"These programs were not large enough to make much of a dent when stacked up against rising fuel costs," Seaney said. "Couple that with fewer folks at the airlines and they likely got the chop along with a pack of other programs."
Jetblue has offered "Go Pack" packages between specific locations, such as Los Angeles and San Francisco, for 10, 20 or 30 one-way trips unil May 23. Those packages range from $899 to $2099 plus tax. Jetblue is also offering a Go Pack for 10 trips between Boston and Washington, D.C. until June 27 for $699 plus taxes.
Jetblue has offered unlimited flying deals for the past three years in the fall -- when the travel season tends to die down -- the "BluePass" last year in Boston and Long Beach and its predecessor, the more liberal "All You Can Jet" pass which offered unlimited travel among its destinations for about a month. A company spokeswoman said Jetblue cannot comment on future plans, which is considered illegal price signaling.
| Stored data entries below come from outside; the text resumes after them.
First-principles data

GGA-PBEsol gives Cs6OPo2 (P-3m1) an enthalpy of formation of -1.0 eV/atom.
MS-B86bl predicts that Ni3RuSi8 (Pm-3m) (remark: doubtful: it includes the strain energy of another functional's geometry) has an enthalpy of formation of -0.3 eV/atom.
r²SCAN predicts that IrRu2W (P4/mmm) has an enthalpy of formation of -0.2 eV/atom.
optB88-vdW predicts that pyrochlore Lu2O7Sn2 (remark: doubtful: it includes the strain energy of another functional's geometry) has an enthalpy of formation of -2.8 eV/atom.
r2SCAN+SOC predicts that Mg2Cd2HgTe5 (Imm2) has an enthalpy of formation of -0.7 eV/atom.
LDA predicts that Au8Sn (I4/mmm) (remark: doubtful: it includes the strain energy of another functional's geometry) has an enthalpy of formation of 0.0 eV/atom.
optPBE-vdW predicts that Cl4Po3Te (Cm) has an enthalpy of formation of -0.5 eV/atom.
LDA predicts that As2OSe2 (P21) (remark: doubtful: it includes the strain energy of another functional's geometry) has an enthalpy of formation of -0.5 eV/atom.
LDA predicts that GeO8SiSn2 (Imm2) (remark: doubtful: it includes the strain energy of another functional's geometry) has an enthalpy of formation of -2.2 eV/atom.
GGA-PBEsol gives AgLiO4S (I-4) an enthalpy of formation of -1.4 eV/atom.
HSE gives CuSi2 (Fm-3m) an enthalpy of formation of 0.3 eV/atom.
GGA-PBEsol gives MoNb2N3 (P63/mmc) an enthalpy of formation of -1.0 eV/atom.
r²SCAN gives FeNbW (Imma) an enthalpy of formation of 0.4 eV/atom.
PET-OMat-S (machine-learned potential) gives LaPd2Sn (R-3m) an enthalpy of formation of -0.8 eV/atom.
revTPSS gives C3Si2 (I-4m2) (remark: doubtful: it includes the strain energy of another functional's geometry) an enthalpy of formation of 0.0 eV/atom.
r²SCAN predicts that Co2FePb (Fm-3m) has an enthalpy of formation of 0.3 eV/atom.
optB88-vdW gives stibnite (Sb2S3) (Pnma) an enthalpy of formation of -0.4 eV/atom. When it is measured, the formation enthalpy is -141.8 kJ/mol (298 K).
GGA-PBEsol predicts that Ga4PtRu2 (I4/mmm) has an enthalpy of formation of -0.4 eV/atom.
PET-MAD-S 1.6+D3(BJ) (machine-learned potential) predicts that FrI3Mg (P63/mmc) has an enthalpy of formation of -1.7 eV/atom.
GGA-PBEsol predicts that Ba2MgPd (R3m) has an enthalpy of formation of -0.3 eV/atom.
MS1 predicts that Cd4STe3 (P3m1) has an enthalpy of formation of -0.5 eV/atom.
r2SCAN+D3(BJ) gives LaNbS4 (P2/c) (remark: doubtful: it includes the strain energy of another functional's geometry) an enthalpy of formation of -1.7 eV/atom.
HSE predicts that O3W (P21/c) has an enthalpy of formation of -2.1 eV/atom. Experimentally, O3W (α) has a formation enthalpy of -842.9 kJ/mol, or -2.184 eV/atom (298 K).
r2SCAN+rVV10 predicts that AuCoTe2 (P63/mmc) (remark: doubtful: it includes the strain energy of another functional's geometry) has an enthalpy of formation of -0.1 eV/atom.
HSE gives Ta2AuZn (P4/mmm) an enthalpy of formation of 0.0 eV/atom.
SevenNet-0 (machine-learned potential) predicts that BiGa2O8P (Cmmm) has an enthalpy of formation of -1.4 eV/atom.
HSE predicts that Cu2F6Te (P-31m) has an enthalpy of formation of -1.6 eV/atom.
SevenNet-l3i5 (machine-learned potential) predicts that Cd4SSe2Te (P4/mmm) has an enthalpy of formation of -0.4 eV/atom.
PET-OMat-S (machine-learned potential) predicts that Mg4Pt3AuGa2 (C2) has an enthalpy of formation of -0.7 eV/atom.
vdW-DF-cx gives STa3Te (Cmcm) (remark: doubtful: it includes the strain energy of another functional's geometry) an enthalpy of formation of -0.5 eV/atom.
r²SCAN gives Ni3Si (I4/mmm) an enthalpy of formation of -0.4 eV/atom. Experiment gives Ni3Si (Pm-3m) a formation enthalpy of -149.1 kJ/mol (298 K).
GGA-PBEsol predicts that AsBr6Cs2Na (Fm-3m) has an enthalpy of formation of -1.4 eV/atom.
First-principles data

rev-vdW-DF2 run on the reaction SiHCH3* → CH3* + SiH* on Ru/Si-terminated CsCl-type RuSi(110) (remark: not checked against measurements) finished: Δ_rE for separately adsorbed species = 0.86 eV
Formula; Symmetry; Method; Result
LiBa4CuO4(CO3)2; I-42m; r2SCAN + spin-orbit coupling; "SOC-induced valence-band spin splitting 0.00 meV; conduction-band spin splitting 0.00 meV"
CaAsO3; P1, #1; r2SCAN + spin-orbit coupling; "SOC-induced valence-band spin splitting 0.00 meV; conduction-band spin splitting 0.00 meV; conduction band spin splitting parameter α_c 0.06 eV Å"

Zr9Re4P [P6_3/mmc] | r2SCAN | magnetic moment 0.0 μB/atom
Fe2Si (diiron silicide) [P4/mmm] | r2SCAN | magnetic moment 0.0 μB/atom
RbPb2MoF8 [P2/m] | r2SCAN+U | magnetic moment 0.0 μB/atom
V11Al [Immm] | r2SCAN | magnetic moment 0.0 μB/atom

Alaska Airlines Air Pass program is another "flexible" flying deal which is designed for passengers originating travel outside the U.S. to budget their trip to see multiple destinations.
It's "a popular program for overseas travelers connecting in the U.S. and wanting to see several destinations," said an airline spokeswoman. The prices vary by market or "zone," as described in an Alaska Airlines brochure.
The program is often used by overseas tour companies who market tours to the U.S. and the advance fares allow them to offer a price, and market the tours.
"Individual travelers also use the fares to make it easy to visit multiple destinations in the U.S. as the Air Pass coupons allow more flexibility than published air fares," Marianne Lindsey, Alaska Airlines spokeswoman said.
Reservations are required on a predetermined routing, there are some blackout dates, and the travel must be booked ahead of time.